Flighty and Free, or at Least Trying to Be!

A Twenty-Something Urbanite, with a little taste of wanderlust, who's just trying to find her way in this semi-charmed kind of life!

Monday, April 16, 2007

Conditioned

Pavlov and his damn dogs!

Part of my ‘well-rounded education’ provided by University included a Psychology class, level 101. Anyone who has ever taken even the minutest level of Psychology has heard of Pavlov and his conditioning experiments on those poor dogs that drove people to animal activism.

For those fortunate enough to not have suffered through a psychology class, the basic premise behind conditioning is a learned, reinforced behavior as a response to some kind of stimuli. It is something that I find I often reference in so many different contexts of my life. As the one lesson that I retained from this intro course, I have thus established my “well-roundedness” by Univeristy standards.

Lately, I have come to associate this experiment with how I react to any intense emotion I find in myself. In the past, the foremost intense emotion I felt was passion. Whether it is towards another person, albeit male, or a hobby/pastime, it is an emotion that has led me on a path which has ended with other, less desirable and equally severe emotions. As a result of this learned behavior, I now try not to get too excited or impassioned about anything in particular. And to further that result, any other strong emotion I feel now makes me equally nervous for fear of finding myself down a road that is most difficult to come back from.

I know this is not good. While it is helpful to be able to detach one self from certain feelings and situations, to become completely devoid of emotion for fear of feeling is also stifling. I am trying to work on this as I try to grow as a person, but it is difficult since this only grows with time, as the behavior is reinforced each time it happens. To undergo so much hurt and pain at a young age helps wizen one quickly, but also tends to jade perceptions and opinions of things, turning cynical and disparaging.

But even with the ‘knowing’ that it is not good, I still find myself cutting things out of my life that cause me to feel too much of anything, whether it is disappointment, jealousy, love, empathy.

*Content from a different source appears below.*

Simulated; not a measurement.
{"formula": "Ra2CdPoO6", "space_group": "Fm-3m", "property": "refractive index and optical absorption", "method": {"name": "r²SCAN with spin–orbit coupling, by independent particles, with the shift that would give HSE06's gap without the coupling, and without excitons, local fields or phonons", "program": "dft", "known_error": "In our tests it missed 15 measured gaps of compounds of Tl, Pb or Bi by 0.4 eV on average, mostly too low, and eight refractive indices were 4% too high."}, "notes": ["Each transition is smeared by 0.1 eV, which limits how well an onset is placed.", "The onsets share the error of HSE06's gap. In our tests on 31 oxides and halides of Zn, Cd, Ga, In, Ge, Sn or Sb, HSE06's gap was nearly always narrower than the measured one, by 0.55 eV on average.", "The remaining notes are on the crystal's structure and ground state.", "Nearly all the compounds of Po and Ra from which the hull is built are copies of like elements' compounds, so a missing competing phase is likelier than usual.", "Without spin–orbit coupling, the gap in r²SCAN of a compound of Pb, Bi or Po can be far wider than the real one, as it is in PbTe and Bi₂Te₃."], "caution": "Some of these results are doubtful; see the notes after them.", "structure": {"cell": {"a": 8.636}, "sites": [["Ra", "8c", 0.25, 0.25, 0.25], ["Cd", "4a", 0, 0, 0], ["Po", "4b", 0.5, 0.5, 0.5], ["O", "24e", 0.2625, 0, 0]], "relaxed_in": "r²SCAN", "starting_structure": "a guess, made by putting other elements into another crystal's structure, with its cell estimated from like compounds, by learned potentials and a fit to DFT's volumes"}, "values": {"refractive_index_at_long_wavelengths": 2.31, "electronic_permittivity": 5.35, "refractive_index_at_589_nm": 2.26, "abbe_number": null, "onset_of_direct_absorption_at_1_per_μm_eV": 1.12, "onset_above_band_gap_eV": 0.33, "onset_of_direct_absorption_at_10_per_μm_eV": 2.85, "direct_absorption_at_589_nm_per_μm": 7.3, "efficiency_of_an_ideal_solar_cell_0.5_μm_thick_by_direct_absorption_percent": 20.8}, "ground_state": {"method": "r²SCAN", "program": "dft", "energy_above_hull_meV_per_atom": 0, "magnetic_order": "none"}, "notes_on_the_results": {"notes": ["Every transition is moved up by 0.63 eV, which without the coupling would make the least direct gap 0.78 eV, as in HSE06. The coupling widens r²SCAN's least direct gap by 0.01 eV, to 0.15 eV, which the shift makes 0.79 eV. It widens r²SCAN's band gap by 0.01 eV, and the same change turns the 0.78 eV in HSE06 into 0.79 eV.", "Direct absorption that is under 1 per μm, but can still matter in a thick piece, begins at the least direct gap of 0.79 eV.", "Up to 8 eV, the mean ε₂, smoothed by 0.1 eV, has peaks of 2.1 at 3.5 eV and 4.3 at 6.3 eV.", "Light of 589 nm lies above the direct gap, so the index there is the real part of a complex one, which we haven't tested and which can change fast with the wavelength. The index doesn't rise from 656 nm to 486, where it is 2.30 and 2.23, so it has no Abbe number.", "Sunlight (AM1.5G) offers 55.2 mA/cm² above the band gap of 0.79 eV, of which a film 500 nm thick on a mirror, with no reflection at its front, absorbs 45.0. With only the radiative loss of a perfect absorber with that gap, a film's efficiency would be 20.8%. That is as uncertain as the absorption near the edge.", "Without the coupling, by the same functional and shift, absorption would reach 1 per μm at 1.20 eV, which is 0.42 eV above its band gap of 0.78 eV; at 589 nm the absorption would be 7.6 per μm and the index 2.26; a film's efficiency would be 19.2%.", "The shift exceeds the unshifted direct gap with the coupling, so the strength of the absorption near the edge is uncertain."]}, "run_times": {"this_property": ["HSE06 single point with band energies, 2 runs (10 atoms, 5×5×5 k-mesh): 40 s (bands at 2 k-points) and 46 s (bands at 3 k-points) on 16 vCPUs (Intel Xeon).", "r²SCAN+SOC single point with band energies (10 atoms, 5×5×5 k-mesh, with a search for the band edges over many further k-points): 51 s on 16 vCPUs (Intel Xeon).", "r²SCAN+SOC ground state and band symmetries (10 atoms, 4×4×4 k-mesh): 35 s on 16 vCPUs (Intel Xeon).", "r²SCAN+SOC single point with independent-particle optics (10 atoms, 6×6×6 k-mesh, 30×30×30 k-mesh for the optics, 88 empty bands): 17 min on 32 vCPUs (AMD EPYC).", "r²SCAN single point with independent-particle optics (10 atoms, 6×6×6 k-mesh, 30×30×30 k-mesh for the optics, 44 empty bands): 3.6 min on 16 vCPUs (Intel Xeon).", "r²SCAN single point with independent-particle optics (10 atoms, 6×6×6 k-mesh, 44 empty bands, k·p interpolation between the k-points): 49 s on 4 vCPUs (AMD EPYC).", "Together these used 11 vCPU-hours."]}}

Positive or negative, it doesn’t seem to matter. I have hope that as I learn more about myself in this time of self-examination I seem to be going through that this will change, but that too frightens me because what if it doesn't change?! Then I have hoped for nothing and will only be let down by myself, the one person I am supposed to be 100% reliant upon. Lately, it seems that I am content to be just that…content. And I wonder if that is so wrong; to want the mediocrity of emotion.